Paul Allen and Bill Gates met in high school while attending The Lakeside School in Washington State. Paul was two years older than Bill. Despite their two-year age gap, they became fast friends who got their start programming and hacking, thanks to the access they had to a mainframe system owned by their school. The school infamously bought what it expected would be a year's worth of time on the mainframe, only to find Allen and Gates had used up that time in just three weeks.
Soon, Allen was finding ways to sneak into computer labs and logging in as an administrator. Allen even passed himself off as a graduate student at the University of Washington so he could get in some extra programming time. Eventually, he was caught and banned from the lab. Allen and Gates pressed on however. Their big break came when they saw an article about the Altair 8000 in Popular Electronics Magazine. The computer was small and inexpensive, and was ideal for home computing. The two men got in touch with the computer's manufacturer and offered to design a programming language for the Altair 8000. That language was called BASIC, and it's development opened their eyes to the potential opportunity that existed in creating a programming language. Oh, and yes, they designed it for a computer they not only didn't own, but one they had never even seen before. Incredibly, it was a success and their language worked.
Paul Allen co-founded Microsoft with Bill Gates in 1975. It was Allen who eventually dubbed their venture "Micro-Soft". They trademarked the shortened version "Microsoft" on November 26, 1976.

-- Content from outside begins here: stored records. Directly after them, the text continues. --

Computed values

| Formula | Space group | Theory | B0 [GPa] |
|---|---|---|---|
| PbSiO4 | No. 13 | r²SCAN | 194 |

* Ag3BS4 (Pmn21): r2SCAN Ag 4d electron count per atom (filled states) 9.7, silver 4d band centre (filled states only, Fermi level at zero) -3.78 eV, B 2p electron count per atom (filled states) 2.3, S 3p electron count per atom (filled states) 4.6, sulfur 3p band centre (filled states only, Fermi level at zero) -3.16 eV
* PrC₆N₉ (Cmcm, no. 63): r2SCAN (remark: 4f levels left out) calculated direct band gap deformation potential ∂E_g,dir/∂ln V -0.54 eV, modulus of hydrostatic compression 22.3 GPa
* Sr₂CoCmO₆ (P1̄, no. 2): r²SCAN+U shifted to the HSE06 gap calculated energy difference ΔE (absorption onset minus band gap) 0.14 eV, direct absorption onset at α = 10 μm⁻¹ 1.56 eV, direct contribution to the absorption coefficient at 589 nm 33 per μm, photovoltaic efficiency limit of a 0.5 μm film from direct optical transitions 29.1 %
* K2HfSnTe4 (P2/m): r²SCAN+rVV10 V_zz(Hf) -14.5 ×10²¹ V/m², η_Q(Hf) 0.06, Hf quadrupolar coupling constant C_Q (absolute value) 1180 MHz, max. NQR freq. (Hf) 253 MHz, V_zz(Sn) 2.09 ×10²¹ V/m², η_Q(Sn) 0.21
## Zn$_{2}$Pt$_{5}$Cu [I4/mmm]
r²SCAN+SOC results
remark: doubtful
density of electronic states g(E) within roughly 0.2 eV on either side of the Fermi level: 0.535 states/eV per atom

## Ge$_{2}$PtSe$_{3}$S$_{3}$ [Cm]
rVV10 results
remark: doubtful: the gap is so narrow that the bands may be inverted
hole conductivity effective mass (directional harmonic mean): 0.358 m₀

## Sc2Hf2BiSb [I4mm]
PET-OMat-S (machine-learned potential) results
single-crystal elastic constant C44: 25.25 GPa
Poisson's ratio ν$_{H}$ in the Hill approximation: 0.333
longitudinal wave speed c$_{L}$ in a polycrystal: 3.671 km s⁻¹
polycrystalline transverse sound velocity: 1.836 km s⁻¹
elastic Debye temperature θ$_{D}$: 214.1 K

## Nb2InC MAX phase [P63/mmc]
r2SCAN meta-GGA results
remark: without LO-TO splitting
highest-frequency Γ mode without LO–TO splitting: 625 cm-1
| formula | case | functional | average length of the Co–N bonds [Å] | shortest H···H contact between neighboring molecules [Å] | min. intermol. C-H dist. [Å] | shortest C···C contact between neighboring molecules [Å] |
|---|---|---|---|---|---|---|
| solid Co(C8H17N4)2 (C8H17N4 has SMILES CN(C)N=CC=N[N-]C(C)(C)C) | molecular crystal, sp. gr. P-1, Z(primitive) = 2 | rev-vdW-DF2 | 1.942 | 2.11 | 2.75 | 3.34 |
According to one-shot HSE06 on r²SCAN+rVV10 orbitals and geometries, a free-standing ZrO2 slab (parent phase: polar orthorhombic Pca21, orientation: (101), cation layers: 8) (polar axis c, with 1 × (O replaced by 2 F) on each face per 37 Å² cell, faces named by its polarization as cut) (remark: not checked against measurements; the film left that phase as it relaxed, and what it became depends on the search) has a surface excess energy per unit area, averaged over the top and bottom surfaces and referenced to the crystal and free HF and H2O at 0 K of 0.238 J m⁻², a relative energy ΔE with the bulk m-phase (P21/c) and isolated HF and H2O at 0 K as reference states of 131.1 meV per cation and a ΔE_rxn per O exchanged for 2 F (clean-slab reference, HF consumed, H2O formed, negative if favored) of -3.570 eV.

When Microsoft officially incorporated in 1981, Steve Ballmer owned 8% of the company, Paul Allen owned 25% and Bill Gates owned 45%. The remaining 22% was split up among some of the luckiest people ever to join a risky young startup.

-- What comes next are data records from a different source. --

## trigonal SnAs₂O₆F₂ [P-3m1, #164]
rVV10 results
remark: doubtful
mh* (harmonic average over directions): 1.925 m_e

## monoclinic ordered Ga₂Te₂.₅Se₀.₅ [Cm, #8]
PET-OMAD-S+D3(BJ) (machine-learned potential) results
remark: doubtful: the cell and its end members may not have kept one structure
Ga₂Se₃–Ga₂Te₃ mixing energy (C2/m endmembers as reference): 15.75 meV/atom

## orthorhombic tellurium(IV) oxide (TeO₂) [P2₁2₁2₁, #19]
revTPSS results
theoretical band-gap energy: 3.15 eV
measured: TeO2 (α, P41212): optical gap = 3.75 eV

## cubic Sr₂AgAs [Fm-3m, #225]
GGA-PBEsol results
mean atomic volume: 26.9 Å^3/atom

## cubic Sr₃AsBr₃ [Pm-3m, #221], fixed Sr₃SbBr₃ cell
GGA-PBEsol results
frequency of the lowest Γ-point optical mode (negative values denote imaginary frequencies): 36.56 1/cm

## tetragonal tetrapalladium sulfide (Pd₄S) [P-42₁c, #114], +3.6% uniaxial deformation along [100], cell otherwise fixed
GGA-PBEsol results
frequency of the lowest Γ-point optical mode (negative values denote imaginary frequencies): 55.84 1/cm

## rhombohedral Ba₂LaRuO₆ [R-3, #148], (0001) biaxial strain, ε = -1.5%
HSE06 results
remark: not the ground state; without LO-TO splitting
maximum zone-center phonon frequency (no LO-TO splitting): 776 1/cm

## rhombohedral InNbO₃ [R3m, #160]
GGA-PBEsol results
frequency of the lowest Γ-point optical mode (negative values denote imaginary frequencies): 90.12 1/cm

## orthorhombic TaMo₅ [Cmmm, #65]
GGA-PBEsol results
electron-phonon resistivity at 300 K: 5.9 μΩ·cm

## tetragonal NbPd₄ [I4/m, #87]
HSE06 results
elastic constant C33: 263.7 GPa
elastic constant C44: 104.4 GPa
Poisson's ratio from the Hill-averaged bulk and shear moduli: 0.346
polycrystalline longitudinal sound velocity: 5.092 km s⁻¹
polycrystalline transverse sound velocity: 2.470 km s⁻¹
θD from elastic constants: 334.0 K

## Hf2RhAu3 [P4mm], +1% uniaxial strain along [110]
SevenNet-0 (machine-learned potential) results
mean atomic volume: 18.2 Å^3/atom

## cubic ZrAgZn₂ [Fm-3m, #225]
HSE06 results
bulk modulus K: 105 GPa

## tetragonal Sc₅Co₄Ni [P4/mmm, #123], +2.4% uniaxial deformation along [100], cell otherwise fixed
HISS results
magnetization M: 0.18 μB per atom

## rhombohedral KNaPb₂Br₆ [R3, #146]
r²SCAN results
remark: without LO-TO splitting
maximum zone-center phonon frequency (no LO-TO splitting): 145 1/cm

## orthorhombic La₃TaO₇ [C222₁, #20]
r²SCAN results
frequency of the lowest Γ-point optical mode (negative values denote imaginary frequencies): 19.76 1/cm
orientationally averaged electronic relative permittivity εr,∞: 4.418
directionally averaged long-wavelength refractive index: 2.102

## trigonal La₃SbBi₂ [P-3m1, #164]
MACE-MPA-0 (machine-learned potential) results
bulk modulus K: 48 GPa

## orthorhombic Ti₆Mn₃TlIn₂ [Cmmm, #65]
r²SCAN results
crystal density: 7.649 g/cm^3
average nearest-neighbor distance: 2.667 angstrom
unit-cell parameter a: 4.347 angstrom
unit-cell parameter b: 13.04 angstrom
lattice constant c: 6.788 angstrom
mean separation ⟨d⟩ between indium and its 12 closest neighbors: 2.997 angstrom

## trigonal LiSnSb [P3m1, #156]
rev-vdW-DF2 results
N(E) within ~0.2 eV of EF: 0.183 states/eV per atom
average band velocity magnitude at EF: 5.799 10⁵ m/s

## tetragonal BaCaGa [P4/nmm, #129]
PET-OMAD-S (machine-learned potential) results
mean atomic volume: 34.1 Å^3/atom

## cubic Be₃ZnTe₄ [P-43m, #215]
HSE06 results
mean atomic volume: 23.9 Å^3/atom

## GeSnS3Se [Pm]
HISS results
theoretical band-gap energy: 1.36 eV

## rhombohedral LaScIn₂O₆ [R-3, #148]
SevenNet-l3i5 (machine-learned potential) results
bulk modulus K: 114 GPa

## cubic Sr₈RuPt₃ [Pm-3m, #221]
TM results
formation enthalpy: -0.16 eV per atom

## trigonal ordered In₀.₅Ga₀.₅Se [P3m1, #156]
BEEF-vdW results
mean atomic volume: 30.2 Å^3/atom

## tetragonal Ca₃AgGa₂ [P4/mmm, #123]
MACE-MPA-0 (machine-learned potential) results
remark: without LO-TO splitting
maximum zone-center phonon frequency (no LO-TO splitting): 166 1/cm

## orthorhombic Ti₂ZnGe₃ [Amm2, #38]
GGA-PBEsol results
mean atomic volume: 15.3 Å^3/atom

## orthorhombic Na₄Ag₂BrCl₅ [Cmmm, #65]
r²SCAN results
mean separation ⟨d⟩ between bromine and its 6 closest neighbors: 2.844 angstrom

## MgCdZnS3 [P1]
GGA-PBEsol results
static dielectric constant: 8.4

## orthorhombic Li₂SnGeTe₄ [Fmm2, #42]
optB88-vdW results
N(E) within ~0.2 eV of EF: 0.092 states/eV per atom

## Zn2ScPd3 [P4/mmm], on the lattice of Mg2ScPd3
GGA-PBEsol results
theoretical band-gap energy: 0.00 eV

## SrAg2SiSSe3 [P1]
r²SCAN results
mean atomic volume: 24.4 Å^3/atom

## orthorhombic zinc metatitanate (ZnTiO₃) [Cmc2₁, #36], uniaxially strained by -1.5% along [010]
GGA-PBEsol results
static dielectric constant: 90.9
measured: unstrained ZnTiO3 (R-3): static permittivity = 21 (ceramic, microwave frequency)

Microsoft IPO'd on March 13, 1986. At the end of the day, the company had a total market cap of $780 million. That meant Gates' 45% stake was worth $350 million. Allen's 25% stake was worth $195 million. Ballmer's 8% stake was worth $51.5 million.
As we all know, over the next 30 years Microsoft ballooned into one of the largest and most valuable companies on the planet.
As of October 2018, the company has a market cap of $825 billion. Allen's exact Microsoft stake today is not known because over time he sold off the vast majority of his shares, to the point where the company no longer needs to report his holdings.
Paul left Microsoft in the mid 1980s after a management dispute with Bill Gates, though he stayed on the company's board of directors until 2000. Even despite his relatively early departure, his enormous wealth allowed Paul to finance an impressively lavish lifestyle. He owned the 14th biggest yacht in the world (featuring two helicopter pads, a submarine, swimming pool, music studio and basketball court), the Portland Trail Blazers of the NBA and the Seattle Seahawks of the NFL.
He owned millions of square feet of commercial real estate. In July 2018 he listed an undeveloped 122-acre plot of land in Beverly Hills for $150 million.
At the time of his death, Paul Allen's real estate portfolio included:
- 10 properties in Seattle
- A 4,000-acre Idaho ranch
- An island in the Pacific Northwest
- A Beverly Hills mansion
- A 22,000 square-foot home in Silicon Valley
- A $25 million Malibu mansion
- A $7.5 million estate in Hawaii
- A $39 million apartment across two floors in New York City
- A $30 million mansion in St. Jean Cap-Ferrat in France
- A London apartment
During his lifetime he donated more than $2 billion to charity. He was also a member of The Giving Pledge which indicates around half of his fortune will eventually be given away.
Paul never married and never had any children. It's unclear what will happen to the portion of his non-Giving Pledge fortune. We'll update if we find out.
Rest in peace Paul. You clearly lived an incredible life.